Nassau Lawyer, Volume 54, No. 10

By:  Paul F. Millus

More and more employers are attempting to regulate their employees’ activities both within and away from the workplace in an effort to protect themselves from the rising costs associated with certain personal behaviors.

As a result of the expansion of discrimination lawsuits, we have come a long way from the days when romantic advances by superiors toward subordinates in the workplace were all too common, and indeed tacitly, “accepted” as part of the work experience. Now, gender and race neutral behavior is of paramount importance in the workplace. Accordingly, intra-office romances are generally prohibited not only between supervisors and their subordinates, but between co-workers as well.
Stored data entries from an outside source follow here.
Computed values

Compound; Space group; System; measured; Theory; Remark; Result
Fe2CoPd; Pmmm; -; -; PBEsol; -; net magnetic moment 1.84 μB/atom
TaMo3S8; Imm2; +1.5% biaxial strain in the (010) plane; -; r²SCAN+D3(BJ); -; volume 18.7 Å³/atom
YScAuGa; P-42m; -; -; PBEsol; -; "density of states within about 0.4 eV of the Fermi level 0.779 states/eV per atom; energy relative to the F-43m order -4.347 meV/atom"
Sc2In3Al2N7; R3m; uniaxially strained by +1.5% along [0001]; -; r2SCAN; -; "hole mass (harmonic mean over directions) 0.606 m_e; energy relative to the unstrained cell 3.019 meV/atom; uniaxial stress, positive in tension 6.151 GPa"
LiAgTe; P4/nmm; -; -; PBEsol; -; density of states within about 0.4 eV of the Fermi level 0.169 states/eV per atom
plumbous bromide; -; two-dimensional (2D) nanosheet, +2.4% equibiaxial in-plane strain; -; BLYP; -; "energy relative to the unstrained cell 4.771 meV/atom; mean in-plane stress, positive in tension 0.443 N/m"
ordered W0.5Mo0.5; Cmmm; biaxially strained by +2.4% in the (100) plane; -; CHGNet 0.3.0 (machine-learned potential); -; "energy relative to the unstrained cell 13.46 meV/atom; mean in-plane stress, positive in tension 5.281 GPa"
Li2Sr2PAs; Pmm2; fixed Li2Ba2PAs cell; -; PBE; -; "mean distance to the nearest neighbour 2.852 Å; mean distance from the Sr site to its 12 nearest neighbours 3.457 Å"
W2VCrN4; Pmm2; -; -; PW91; -; density of states within about 0.4 eV of the Fermi level 0.551 states/eV per atom
Ru2IrNi2Al5; P4mm; -; -; PBEsol; -; "lattice constant a 2.968 Å; lattice constant c 14.38 Å; density 8.473 g/cm³; mean distance to the nearest neighbour 2.521 Å; shortest distance from Al to its first shell of neighbours 2.478 Å; longest distance from Al to its first shell of neighbours 3.041 Å"
FePSe3; R-3; -; -; vdW-DF-cx; doubtful: it includes the strain energy of another functional's geometry; formation energy -0.07 eV/atom
O3-NaScO2; -; under biaxial strain of +3% in the (0001) plane, other dimensions fixed; -; CHGNet 0.3.0 (machine-learned potential); -; "energy relative to the unstrained cell 16.11 meV/atom; mean in-plane stress, positive in tension 6.987 GPa"
ordered AlAs0.75Sb0.25; R3m; biaxially strained by -1% in the (0001) plane; -; GFN1-xTB (tight binding); -; lowest optical phonon at the zone centre (negative if imaginary) -29.04 cm⁻¹
WZrS4; P-3m1; -; -; r²SCAN+D3(BJ); -; volume 20.0 Å³/atom
AgCuSn2; Pnnm; -; -; WC; -; volume 20.7 Å³/atom
sodium tetrathioarsenate; I-43m; -; -; PBEsol; -; "density 2.650 g/cm³; mean distance to the nearest neighbour 2.441 Å; lattice constant a 6.987 Å; mean distance from the As site to its 4 nearest neighbours 2.191 Å"
TiZr2O6; Immm; -; -; revPBE; -; calculated band gap 1.89 eV
CdMnCl4; -; two-dimensional (2D) nanosheet, +2.4% equibiaxial in-plane strain; -; HSE06; -; ionization energy 7.92 eV
ordered Al0.25Ga0.75N; P3m1; uniaxially strained by -0.75% along [11-20]; -; AM05; -; mean electron effective mass 0.20 m_e
ScZn3B; Pm-3m; -; -; r2SCAN; doubtful; volume 14.6 Å³/atom
CaFCl; P63/mmc; -; CaFCl (P4/nmm): volume = 17.23 Å³/atom (diffraction); PET-OMAD-S (machine-learned potential); -; volume 17.7 Å³/atom
ordered Sn0.125Si0.875; I-42m; -; -; PBE; -; volume 22.0 Å³/atom
beta-tritin tetranitride; -; -; Sn3N4 (γ, spinel, Fd-3m): density = 7.42 g/cm³; r2SCAN; -; "lattice constant a 8.856 Å; lattice constant c 3.439 Å; density 5.859 g/cm³; mean distance to the nearest neighbour 2.032 Å"
KScO2; R-3m; +1.5% uniaxial strain along [1-100]; -; mBJ; -; calculated smallest direct gap 5.597 eV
Calculated properties

[r2SCAN with HSE06 band edges] ζ-niobia, C_i defect (remark: a further charge may be stable; a lower state may be missing): highest stable charge = 4 e, lowest stable charge = 0.00 e
[r2SCAN+rVV10] MFM capacitor at V = 0 (film: Pca21 Hf0.5Zr0.5O2 (001), both electrodes: TiN (111) with Ti termination), 8 cation planes thick, ordered alloy, rock-salt TiN strained to fit the film, abrupt single-domain model, polarization counted from cubic fluorite, with 1/2 N added for each outermost cation at its top interface, polarized toward the top interface, planes counted from the interface that the polarization points away from (remark: not checked against measurements): out-of-plane polar cation-anion offset in cation plane 2 = 0.25 Å, out-of-plane polar cation-anion offset in cation plane 3 = 0.26 Å, out-of-plane polar cation-anion offset in cation plane 4 = 0.26 Å, out-of-plane polar cation-anion offset in cation plane 5 = 0.26 Å, out-of-plane polar cation-anion offset in cation plane 6 = 0.25 Å, out-of-plane polar cation-anion offset in cation plane 7 = 0.22 Å
[harmonic transition-state theory on r2SCAN+rVV10//rev-vdW-DF2] dissociation of adsorbed CH3CH2CC into adsorbed CH3CHCC and H on the Co/Si-terminated CoSi2(110) surface (remark: the same calculation in rev-vdW-DF2 missed its lab check on barriers): log10 of the forward rate constant in s⁻¹ (200 °C) = 4.2, log10 of the forward rate constant in s⁻¹ (300 °C) = 5.6, log10 of the forward rate constant in s⁻¹ (400 °C) = 6.6, log10 of the backward rate constant in s⁻¹ (300 °C, per site at unit coverages) = 8.1
[transition-state theory on RPBE//r2SCAN+rVV10] amorphous InGaZnO4 with 6.9 OH per nm², reaction O-H* + O-AlMe2* → (O)2AlMe* + CH4 (later ligand exchange; following O-H* + AlMe3 → O-AlMe2* + CH4; the grafted Al is bonded to one O and one OH of the surface), 1.16 nm² cell (remark: r2SCAN+rVV10 missed its lab check on barriers; one patch of a glass that a learned potential made): log10 of the rate constant of crossing the barrier in s⁻¹ (100 °C) = -5.6, log10 of the rate constant of crossing the barrier in s⁻¹ (200 °C) = -2.0, log10 of the rate constant of crossing the barrier in s⁻¹ (300 °C) = 0.3, log10 of the rate constant of crossing the barrier in s⁻¹ (400 °C) = 2.0
[ωB97M-V with measured sublimation enthalpies and rev-vdW-DF2's formation energy of the solid] reaction Ti(N(CH3)2)4(g) + 4 SiH3Cl(g) → TiSi2(s) + 4 CH3NCH2(g) + 2 SiCl2(g) + 8 H2(g) (remark: this method missed its lab check): reaction enthalpy at 298 K = 6.11 eV
[HSE06 hybrid DFT] Si vacancy with added 2 H near the interface of SiO2 on Si(001) (model 3), 3.4 angstroms inside the silicon from interface 1 (remark: one site in one model; a metastable level; includes a wider rearrangement of the stack; this method missed its lab check): transition level above valence band of Si (+2/+1) = 0.04 eV
[r2SCAN+rVV10] Mo_5 cluster on α-cristobalite SiO2(101) (4.9 Si-H/nm²), lowest-energy non-flat-lying structure: shortest Mo-Mo distance within the cluster = 2.22 Å, shortest distance to a surface H atom = 1.83 Å, net Bader charge on the cluster = 0.63 e, net Hirshfeld spin moment on the cluster = 0.1 μB, adhesion energy against the free cluster frozen in this shape (positive if bound) = 2.53 eV
[PBEsol on HSE06 geometries] diamond (carbon), C_i defect, charge +1, spin 1/2, about D2 symmetry, nucleus: C with 4 C at 1.41 to 1.58 Å, 1.41 Å from the atom with the most spin, mean of 4 alike: isotropic ¹³C hyperfine coupling a = 21.5 MHz, axial ¹³C hyperfine coupling b (A∥ = a + 2b) = 3.90 MHz, net spin on the atom (in its Voronoi cell) = 0.025 electrons
[r2SCAN with spin–orbit coupling] L12 MgAg3 (space group Pm-3m) (remark: not checked against measurements): squared Drude plasma energy = 79.5 eV²
[r2SCAN with HSE06 band edges] zinc-blende cadmium(II) sulfide (space group F-43m), O_i defect (remark: a lower state may be missing; a charge may not be stable): transition level above valence band (0/-2) = 2.00 eV, transition level below conduction band (0/-2) = 0.10 eV
[optB88-vdW//rev-vdW-DF2] CH2NH2(ads) → CH2NH(ads) + H(ads) on the Ir(111) surface (remark: not checked against measurements): reaction energy (each species adsorbed separately) = 0.19 eV
[r2SCAN + defect scattering theory] copper (Cu) (space group Fm-3m), O_i defect: residual resistivity in the dilute limit = 6.78 μΩ cm per at.%
[r2SCAN+rVV10] amorphous Si3N4 functionalized with NH2 (4.3/nm²) and NH (4.3/nm²), etch step (*N)3Si(NH2) + HF(g) → (*N)2SiF(NH2) + *NH (HF breaking the Si-N back bond), at the silicon atom originally bound to nitrogen at 1.73, 1.73, 1.79 and 1.79 Å, with the 1.79 Å bond being cleaved, 1.16 nm² slab model (remark: this method missed its lab check on barriers; its edge-sharing tetrahedra may be unusually reactive; one patch of a glass that a learned potential made; one site of one small amorphous model; the surface is metastable, as it has a lower form): activation barrier (from the adsorbed state) = 0.64 eV, transition-state energy (relative to the separated reactants) = -0.12 eV, reverse barrier = 1.70 eV
[DLPNO-CCSD(T)/CBS//B3LYP-D4 plus ωB97M-V/SMD solvation] HCl-mediated Si–O bond scission in the SiO2 model cluster SiF3-OSiH3 in water, associative mechanism, 3 additional explicit waters, preformed etchant complex at 1 mol/L (remark: this method missed its lab check): Gibbs energy of the reactant complex relative to the separated reactants (25 °C) = 25.7 kJ/mol, Gibbs energy of the first transition state relative to the separated reactants (Si-O forms, 25 °C) = 46.1 kJ/mol, Gibbs energy of the first intermediate relative to the separated reactants (adduct, 25 °C) = 37.3 kJ/mol, Gibbs energy of the second transition state relative to the separated reactants (H transfer, 25 °C) = 70.2 kJ/mol, Gibbs energy of the second intermediate relative to the separated reactants (adduct, 25 °C) = 47.9 kJ/mol, Gibbs energy of the third transition state relative to the separated reactants (Si-Cl forms and 2 H transfers, 25 °C) = 78.2 kJ/mol
[DFT (PBEsol)] wurtzite-type Zn0.67Mg0.33O containing Ce at 2.08% of cation sites and charge-balancing cation vacancies at 2.08% of cation sites, fully relaxed, single Zn30Mg16CeO48 SQS (remark: not checked against measurements): lattice constant a = 3.243 Å, lattice constant c = 5.204 Å
[CCSD(T)//ωB97X-D3(BJ)] gas-phase dissociation GeMe3(NH2) → GeMe2(NH2) + CH3 (remark: not checked against measurements): bond dissociation energy at 0 K = 3.38 eV
[B2GP-PLYP-D3(BJ)//ωB97X-D3(BJ)] gas-phase dissociative ionization e⁻ + SnCl2(PMe3) → SnCl2 + PMe3⁺ + 2 e⁻ (remark: not checked against measurements): thermochemical threshold energy at 0 K = 8.88 eV
[HSE06 hybrid DFT] wurtzite-type ZnS with calcium substituted on 16.7% of the cation sites, no applied stress, one SQS realization with cell contents Zn40Ca8S48, uniformly poled (one domain) (remark: not checked against measurements; uncertain, as one strain is very soft; functionals disagree widely): piezoelectric constant d33 = 11.5 pm/V
[ωB97M-V//ωB97X-D3(BJ)] gas-phase dissociation SiMeF3⁺ → SiF3⁺ + CH3 (remark: not checked against measurements): dissociation energy at 0 K = 1.74 eV
[CCSD(T)//ωB97X-D3(BJ)] gas-phase dissociative ionization e⁻ + In(dmae) → In⁺ + dmae + 2 e⁻, dmae: 2-dimethylaminoethoxo (remark: not checked against measurements): thermochemical threshold energy at 0 K = 9.71 eV
[r2SCAN meta-GGA] boron nitride (BN) (space group F-43m), coherent twin interface on the (111) plane, rotation twin, +3% strain along the plane normal (tension positive), mechanical work at that constant stress taken into account, period 34 Å (remark: not checked against measurements; a shift away from the gap comes only from the repetition): computed band gap narrowing = -0.051 eV, valence band edge relative to the perfect crystal's = 0.013 eV, conduction band edge relative to the perfect crystal's = 0.063 eV
[DFT (PBEsol)] tetragonal (P42/nmc) ZrO2:Ni with Ni at a cation-site fraction of 3.12% and compensating V_O at an O-site fraction of 1.56%, fully relaxed, single Zr31NiO63 SQS (remark: the same calculation in r2SCAN+rVV10 missed its lab check): energy relative to the polar Pca21 phase = 18.3 meV per formula unit
[PBE0-D3(BJ)//ωB97X-D3(BJ)] gas-phase dissociative electron attachment e⁻ + MoMeCl → MoMe + Cl⁻ (remark: not checked against measurements): thermochemical threshold energy at 0 K = 0.48 eV
[scalar-relativistic ωB97M-V] an isolated pair of neutral Cl and Sn atoms, lowest electronic state found, relative to the separate atoms (remark: not checked against measurements): interaction energy (0.6 Å apart) = 913.5 eV, interaction energy (0.7 Å apart) = 543.4 eV, interaction energy (0.8 Å apart) = 329.0 eV, interaction energy (0.9 Å apart) = 207.8 eV, interaction energy (1 Å apart) = 136.3 eV, interaction energy (1.1 Å apart) = 91.39 eV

Computed values

Formula & Space group & Theory & Result \\
\hline
Ni7Ti6Zn16 & #225 & r2SCAN & Vzz at the Ti nucleus 3.27 ×10²¹ V/m²; ηQ(Ti) 0.00; magnitude of the Ti quadrupole coupling constant 19.5 MHz; maximum titanium nuclear quadrupole resonance (NQR) frequency 4.19 MHz \\
BaCuPuS3 & #63 & r2SCAN & electron effective mass mn* (density of states) 4.3 m_e; CB effective density of states at 300 K 2.3e+20 cm⁻³; CB1–CB2 separation within the CBM spin channel 0.00 eV; energy of the opposite-spin conduction band minimum above the CBM 0.37 eV; effective hole mass 0.96 m_e; valence band DOS mass 0.88 m_e \\
Mg14NiMnO16 & P4/mmm & r²SCAN+U shifted to the HSE06 gap & lowest photon energy with direct absorption coefficient α_dir ≥ 1 μm⁻¹ 4.27 eV; calculated absorption edge offset above Eg 0.33 eV; lowest photon energy with direct absorption coefficient α_dir ≥ 10 μm⁻¹ 5.70 eV; direct absorption coefficient at 589 nm 0.00 per μm; ideal solar cell efficiency for a 0.5 μm thick absorber with direct absorption only 0.0 % \\
Pt4Rh3 & #71 & r2SCAN & bare Drude plasma energy 7.41 eV; minimum Drude plasma frequency over polarization directions 7.19 eV; −ε1/ε2 at 633 nm 1.1; solar-weighted absorptance of an optically thick sample 19 %; visible light transmittance of a 10 nm film 14 %; hyperbolic bandwidth 0.00 eV \\
AlMn3Ru4 & #47 & r2SCAN & occupation n_3d per Mn atom 5.5; DOS-weighted average of E − EF over occupied Mn 3d states -2.88 eV; occupation n_4d per Ru atom 7.5; DOS-weighted average of E − EF over occupied Ru 4d states -2.59 eV; occupation n_3p per Al atom 2.2; DOS-weighted average of E − EF over occupied Al 3p states -3.59 eV \\
BFe2Nb & #63 & r2SCAN & calculated band gap 0.00 eV \\
CoFeZr2 & #123 & r2SCAN & electronic density of states at the Fermi level N(EF) 0.52 per eV per atom \\
Ca3Pt2Sn7 & #65 & r2SCAN & DOS at EF with SOC 0.42 per eV per atom \\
First-principles data

When Zn₄ZrSnSiGeN₈ [P1] is calculated with r2SCAN, the average distance d_avg from Zr to the 4 nearest atoms is 2.072 Å.
We ran PBEsol on ZrSi₂N₄ [P2₁/m] and found that its average distance d_avg from Zr to the 4 nearest atoms is 2.054 Å.
When ZrTi₂Si₃O₁₂ [P1] is calculated with PBE, the average distance d_avg from Zr to the 4 nearest atoms is 1.956 Å.
We ran PBE on HfZrTiNi₃Sn₃ [Cm] and found that its average distance d_avg from Zr to the 4 nearest atoms is 2.652 Å and its average distance d_avg from Ti to the 4 nearest atoms is 2.602 Å.
We ran PBEsol on ZrSiC₂ [Cm] and found that its average distance d_avg from Zr to the 4 nearest atoms is 2.192 Å.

DFT results

An In atom (bonded to 6 O; to 5 O without the defect; 3.40 Å from the defect) at an O vacancy (charge +2; the missing O was bonded to 3 In and 1 Zn; nearest metals In at 2.3 Å, In at 2.7 Å, Zn at 2.7 Å, In at 2.8 Å and In at 3.4 Å) in In-Ga-Zn oxide (amorphous, 5:1:3 metal atomic ratio) was studied in r2SCAN (remark: not checked against measurements; a learned potential made the glass; includes a lasting rearrangement of the glass; without the cell's charged background, about 0.2 eV higher per unit of positive charge; with the core hole its sign may differ), where its initial-state ΔBE(In 1s) vs. the In mean in the defect-free film equals 0.25 eV and its initial-state contribution to the In 1s binding energy shift, referenced to the same atom with no defect present equals 0.04 eV.
An In atom (bonded to 5 O and 1 H; to 6 O without the defect; 2.19 Å from the defect) at an O vacancy holding one H (charge -1; as H on metal; the missing O was bonded to 2 In and 2 Zn; nearest metals In at 2.2 Å, In at 2.2 Å, Zn at 2.5 Å, Zn at 2.9 Å and Zn at 3.0 Å) in In-Ga-Zn oxide (amorphous, 2:1:2 metal atomic ratio) was studied in r2SCAN (remark: not checked against measurements; a learned potential made the glass; it may ionize in a larger cell; metals trap two of the electrons, and in HSE06 such forms are almost never as stable as charge +1; includes a lasting rearrangement of the glass; without the cell's charged background, about 0.2 eV higher per unit of positive charge; with the core hole its sign may differ), where its initial-state ΔBE(In 1s) vs. the In mean in the defect-free film equals -0.16 eV and its initial-state contribution to the In 1s binding energy shift, referenced to the same atom with no defect present equals 0.00 eV.
Within r2SCAN, an In atom (bonded to 5 O; 3.83 Å from the defect) at an O vacancy holding one H (charge +1; as H on metal; the missing O was bonded to 1 In and 3 Zn; nearest metals In at 2.0 Å, Zn at 2.1 Å, Zn at 2.2 Å, Zn at 2.7 Å and Zn at 3.2 Å) in In-Ga-Zn oxide (amorphous, 3:1:1 metal atomic ratio) (remark: not checked against measurements; a learned potential made the glass; without the cell's charged background, about 0.2 eV higher per unit of positive charge; with the core hole its sign may differ) is found to have an initial-state ΔBE(In 1s) vs. the In mean in the defect-free film of 0.13 eV and an initial-state contribution to the In 1s binding energy shift, referenced to the same atom with no defect present of -0.04 eV.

Likewise, some types of behavior in and out of the workplace can prove costly. Smoking removes individuals from their assigned duties while they attend to their habit, losing valuable work time. Smoking is also associated with increased health care costs and lost productivity due to illness. Across the country employers are seeking to ban employees from engaging in certain activities during off-hours, such as smoking, to the extent permissible by law. For example, in January 2005, a company known as Weyco, an insurance benefit’s administrator in Michigan, adopted a new policy that all employees who smoked off the job would be fired. The employees were warned that they had until January 20, 2005 to quit smoking, with mandatory testing for nicotine intake to follow, and those employees who continued to smoke would be terminated. The question is, what are the limitations on a New York employer insofar as controlling behavior in and out of the workplace?

Privacy Interests

Clearly, an employer must take steps to prevent a hostile work environment to avoid liability under Title VII or under the New York State Human Rights Law. Toward that end, an employer should not tolerate off-color banter and potentially actionable ridicule in the workplace. The employer can also do more. As an employee’s privacy interests in the workplace are severely limited, particularly for private sector employees, no workspace or computer is safe from the watchful eye of the employer. In New York, the right to privacy is governed by Civil Rights Law ?? 50 and 51, as New York has no common law right of privacy. It has been held that New York’s limited right of privacy does not prohibit an employer from accessing an employee’s e-mail and other documents produced on the company’s system. Thus, employees should be mindful of their exchange of arguably discriminatory content through the company e-mail system such as sexually or racially suggestive jokes, comments or video transmissions that could potentially subject such employees to discipline. Such communications could eventually form the basis of a hostile work environment claim.

The private employer also has a right to access voice mail and search through company-owned property such as desks and file cabinets without restriction. However, pursuant to the Electronic Communications Privacy Act of 1986 (“ECPA”), an employer is prohibited from intentionally intercepting electronic communications. The employer may not wiretap its phones to “intercept” a contemporaneous phone conversation without the consent of at least one person to the recording which is also required under the New York State Wiretapping Act.

Activities Outside the Workplace

It used to be that a person’s home was his or her castle. Thus, what occurred at one’s home was beyond the employer’s reach. Throughout the country that concept is under assault. Employers in 46 states have the legal right to direct employees’ behavior outside the work place. For example, companies are seeing the benefits of not hiring smokers where the law permits. Union Pacific Corp. rejects smokers’ applications for employment in Texas, Idaho, Tennessee, Arkansas and Washington state at an estimated savings of $922 per year for each position it fills with a nonsmoker over one who smokes.

New York, however, still recognizes the rights of employees to light up on their own time. N.Y. Labor Law ? 201-d prohibits an employer from discriminating against an individual based upon participation in certain activities outside the workplace, such as the use of consumable products, legal recreational activities, union membership and political affiliations. In fact, the statute was established, in part, to protect smokers. Thus, a smoker may secure employment and smoke on his/her own time. Of course, an employer may establish a policy which does not permit “smoke breaks” beyond any standard work breaks afforded to all employees.

While smokers in New York appear to be relatively safe, that is not so for lovers under N.Y. Labor Law ? 201-d. For example, social activities of a romantic nature are not “recreational activities” protected by the Labor Law. In State v. Wal-Mart Stores, Inc., the Appellate Division noted that legislative history “evinces an obvious intent to limit the statutory protection to certain clearly defined categories of leisure time activities. Further, in view of the specific inclusion of ‘sports, games, hobbies, exercise, reading and the viewing of television, movies and similar material’ within the statutory definition of ‘recreational activities’ application of the doctrine of noscitur a sociis compels the conclusion that personal relationships fall outside the scope of legislative intent.”

Thus, in New York at least, it would appear that the consumption by an employee of an unlimited number of Big Macs at lunch followed by a cigarette is permissible even though it might result in harmful after effects thus increasing an employer’s costs in terms of higher health care expenses and lost work time.